When I was growing up, "bullying" was called "teasing". I was "teased" unmercifully because I was too tall to be a girl, had really big bones, wore black horned-rimmed glasses, made straight A's and lived on a "farm" while being bussed to an elitist school in a large city in Texas. The only place I really "fit" was in the back-ground on the volleyball court, baseball field or basketball court, the debate team, the yearbook committee or on my Junior Achievement assignment. As it turned out, all of these "bad" experiencesfeelings laid a solid foundation for a VERY successful career and life.
A really big difference I see in our culture today is that when I was growing up, we got grades in school and were expected (by parents, teachers and society) to keep those grade high. If we were talented enough to play sports, we got the trophy only if we played better than the other teams and won our division/district, etc. We didn't get an award or reward for showing up and playing...we had to win big to get those emotional kudos. The system rewarded hard work that excelled...not just those who showed up and if someone's feelings got hurt because they played hard and smart but the team lost...so what?; the world did not come to an end. We were conditioned to know that life was going to be tough and that we would win some and lose some, but, nothing excused constant whining and complaining, a perpetual pity-party and the unrealistic expectation that we were going to "feel" good all the time.

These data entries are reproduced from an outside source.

Computed values

Al (space group Fm-3m, #225) by PET-OMAD-S (machine-learned potential) => cell volume per atom 16.2 Å³/atom; vs expt.: volume = 16.41 Å³/atom (diffraction)
wurtzite BP by GGA-PBEsol => cell volume per atom 11.5 Å³/atom; vs expt.: BP (F-43m): volume = 11.68 Å³/atom (diffraction)
barium nickel phosphide (BaNi2P2) (space group I4/mmm, #139) by PET-OMAD-S (machine-learned potential) => cell volume per atom 17.8 Å³/atom
ordered K1.25Na0.75O (space group P-43m, #215) by GGA-PBEsol => cell volume per atom 18.9 Å³/atom
BaAlSiH (space group P3m1) by GGA-PBEsol => cell volume per atom 20.3 Å³/atom
A15 V3Pt (space group Pm-3n) by SevenNet-0 (machine-learned potential) => cell volume per atom 14.0 Å³/atom; vs expt.: volume = 13.89 Å³/atom (diffraction)
H-phase Ti2CS, -2% biaxial strain in the (0001) plane by PW91 => cell volume per atom 12.2 Å³/atom; vs expt.: unstrained Ti2CS (P63/mmc): volume = 12.49 Å³/atom (diffraction)
magnesium silver antimonide (MgAgSb) (space group F-43m, #216), at 1.5 GPa by PET-OMAD-S (machine-learned potential) => cell volume per atom 22.1 Å³/atom; vs expt.: MgAgSb (I-4c2) at ambient pressure: volume = 22.27 Å³/atom (diffraction)
Ir3Pd intermetallic (space group Pm-3m, #221) by GGA-PBEsol => cell volume per atom 14.2 Å³/atom
platinum gallium phosphide (Pt5GaP) (space group P4/mmm, #123) by r²SCAN => cell volume per atom 15.1 Å³/atom
MgGeP2 (space group R-3m, #166) by GGA-PBEsol => cell volume per atom 17.5 Å³/atom
half-Heusler TiNiSn (space group F-43m) by GGA-PBEsol => cell volume per atom 16.9 Å³/atom; vs expt.: volume = 17.44 Å³/atom (diffraction)
tantalum molybdenum nitride (TaMoN2) (space group P-6m2, #187) by GGA-PBE => cell volume per atom 10.6 Å³/atom
vanadium tungsten silicide (VWSi) (space group F-43m, #216) by GGA-PBEsol => cell volume per atom 16.7 Å³/atom
rutile GeO2 (space group P42/mnm, #136) by PET-MAD-S 1.6 (machine-learned potential) => cell volume per atom 9.3 Å³/atom; vs expt.: volume = 9.22 Å³/atom (diffraction)
fluorite-type NiSi2, at 8 GPa by GFN1-xTB (tight binding) => cell volume per atom 14.0 Å³/atom; vs expt.: NiSi2 (Fm-3m) at ambient pressure: volume = 13.17 Å³/atom (diffraction)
Simulation summary

## F_O defect in amorphous InGaZnO4 with a low mass density of 5.53 g cm⁻³, O site with Ga–O = 1.87 Å and In–O = 2.11, 2.24, 2.42 Å before defect formation, EF = E_CBM, chemical potentials from ½F2 and ½O2
HSE06 results
remark: a learned potential made the glass; not checked against measurements; one site in one model; includes a lasting rearrangement of the glass
formation energy (charge +1): -0.83 eV
formation energy (charge -1): 1.05 eV

## OH* on CO-precovered Rh(111), 6.0 CO nm⁻², supercell area of 1.01 nm²
r2SCAN+rVV10//rev-vdW-DF2 results
remark: the same calculation in rev-vdW-DF2 missed its lab check on clean surfaces; the slab's lower magnetic state isn't used
formation energy (against H2O(g) and H2(g)): -0.25 eV
change in adsorption energy from the clean surface (positive if weaker): -0.06 eV

## H interstitial at the SiO2/Si0.75Ge0.25(001) interface (Si0.75Ge0.25 strained to Si), 1.9 Å into the amorphous SiO2 from interface 2, bonded to 1 O at charge +1, bonded to 1 Si at charge -1, Fermi level at the VBM of Si0.75Ge0.25, against H2 molecules
HISS results
remark: one site in one model; a lower state of another sort isn't counted; the H stays a proton, with its electrons on the stack's own atoms; not checked against measurements
formation energy (charge 0): 1.57 eV

## SiH2CH2CHCH2 adsorbed on Si-terminated MnP-type RhSi(011) (axes b < a < c)
RPBE//rev-vdW-DF2 results
remark: the same calculation in rev-vdW-DF2 missed its lab check
formation energy (against CH4(g), SiH4(g) and H2(g)): 2.73 eV

## cyclo[C(CHC)CHCHCHCH] adsorbed on Co(0001)
RPBE//rev-vdW-DF2 results
remark: the same calculation in rev-vdW-DF2 missed its lab check
formation energy (against CH4(g) and H2(g)): 9.70 eV

## Ru(tmm) adsorbed on Ru(0001) precovered with 11.8 O per nm², 1.02 nm² cell, tmm: trimethylenemethane
optB88-vdW//rev-vdW-DF2 results
remark: the same calculation in rev-vdW-DF2 missed its lab check on clean surfaces
formation energy (against Ru(s), CH4(g) and H2(g)): 4.89 eV

## WHCl5_ads on tungsten (110)
RPBE//rev-vdW-DF2 results
remark: the same calculation in rev-vdW-DF2 missed its lab check; a pose with a barely broken bond is lower; some starts fell apart, so it may be short-lived
formation energy (against W(s), HCl(g) and H2(g)): -3.46 eV

## F on O's site in amorphous In-Ga-Zn oxide (In:Ga:Zn = 3:1:1), mean over sites, Fermi level at the conduction band minimum, against ½F2 and ½O2
HSE06 results
remark: a learned potential made the glass; not checked against measurements; the sites that gave a value needn't be typical; some sites trap no further electrons; some of its traps are shallow in r2SCAN, and may ionise in a larger cell
formation energy (charge -1): 0.65 eV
DFT results

Q: What does one-shot HSE06 on r²SCAN+rVV10 orbitals and geometries give for a substrate-free ZrO2 film 5 cation layers thick, cut parallel to the (101) plane of the tetragonal P42/nmc crystal (indices for (a, b, c) = (3.6, 3.6, 5.2) Å, 2 H2O(ads) per 45 Å² on each side) (remark: not checked against measurements; sensitive to the arrangement of H)?
A: The ionisation energy minus that of the adsorbate-free film (taken from the bulk valence band edge, mean of both sides) is -0.61 eV.

Q: What does one-shot HSE06 on r²SCAN+rVV10 orbitals and geometries give for a substrate-free HfO2 film 8 cation layers thick, cut parallel to the (110) plane of the monoclinic P21/c crystal (with 5 adsorbed H2O per face in a 38 Å² surface unit cell) (remark: not checked against measurements; some molecules are loosely bound and turn easily; sensitive to the arrangement of H)?
A: The ionisation energy minus that of the adsorbate-free film (taken from the bulk valence band edge, mean of both sides) is 0.50 eV.

Task: estimate the one-shot HSE06 on r²SCAN+rVV10 orbitals and geometries result for a freestanding (100)-oriented Hf0.5Zr0.5O2 thin film 6 cation layers thick, cut from the ferroelectric orthorhombic Pca2_1 phase (3 H2O adsorbed for every 26 Å² of each face, alternately stacked Hf and Zr planes, polar direction parallel to c) (remark: not checked against measurements; some molecules are loosely bound and turn easily; sensitive to the arrangement of H).
Answer: ionisation energy minus that of the adsorbate-free film (taken from the bulk valence band edge, mean of both sides) -1.99 eV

Calculated properties

GGA-PBEsol gives TiCuGe (space group P4/nmm, No. 129) a ΔE_f of -0.50 eV per atom.

EAM (force field) gives WPt2Cu (space group P4/mmm, No. 123) a mean atomic volume of 14.7 Å3/atom.

GGA-PBEsol predicts that Mo2Ru4AgAl (space group R-3m, No. 166) (-1.2% axial strain in the [0001] direction) has a mean atomic volume of 14.2 Å3/atom.

GGA-PBEsol predicts that Al3Ga3P4As2 (space group P3m1, No. 156) has a CBM effective mass of 0.35 mₑ.

r²SCAN gives KBa2O6At (space group R-3, No. 148) a CBM effective mass of 0.78 mₑ.

PBEsol+D3 predicts that Ga2AlNP2 (space group P3m1) (+3% biaxial strain in the (0001) plane) has a mean atomic volume of 17.9 Å3/atom.

GGA-PBEsol gives Ca2Mn4PbGe3 (space group Amm2) (on the lattice of Ba2Mn4PbGe3) (remark: without LO-TO splitting) a highest phonon wavenumber at q = 0 (without LO–TO splitting) of 250 1/cm.

GGA-PBEsol gives AgSn4 (space group Ccce, No. 68) (remark: doubtful) a DOS near E_F (about ±0.2 eV) of 0.472 states/eV per atom.

HISS gives SrGe4O9 (space group C2, No. 5) a B_0 of 134 GPa.

r2SCAN+D3(BJ) gives Pd4CuGaP (space group P4/mmm) a mean atomic volume of 14.1 Å3/atom.

GGA-PBEsol gives LaPtGe (space group Fdd2, No. 43) a mean atomic volume of 22.4 Å3/atom.

DFT-LDA gives Hf2Nb2PdIn (space group Pm) (remark: doubtful: it includes the strain energy of another functional's geometry) an enthalpy of mixing ΔH_mix from the Cmmm end members Nb4PdIn and Hf4PdIn of 42.16 meV atom⁻¹.

r²SCAN gives CsRbAu2Br2F4 (space group Cm) (remark: doubtful: it relaxed to a cell whose proportions differ from the given one's by over 8%) a calculated lowest direct band-gap energy E_dir of 1.269 eV.

HSE gives Sr2Pd3Ge (space group R-3m, No. 166) a mean atomic volume of 20.5 Å3/atom.

r²SCAN predicts that corundum V2O3 (-1% (11-20) biaxial strain) has a magnetic moment per atom of 0.80 μ_B/atom.

BEEF-vdW predicts that CaAu2AgZn2 (space group P-3m1, No. 164) has a B_0 of 58 GPa.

I think we are robbing our society (especially the children) of an opportunity to deal with the realities of life, develop high self-esteem through real and honest experiences and grow into kind, confident, competent, self-reliant, driven, success-oriented adults. Let's stop passively teaching our children to give away their power and their identities to mere words. Let's bring back "standards" so people will really know when they have succeeded and when they have failed. Then we are, at least, giving them a chance to learn the life-lessons that will serve them well as they travel their path. Surviving a bad experience and using the survival to become a better person is how we become better people and a better society.
I'm Just Sayin', maybe we (parents, teachers, friends, media, society) should pay more attention to curing the illness and give less attention to humans-behaving-badly.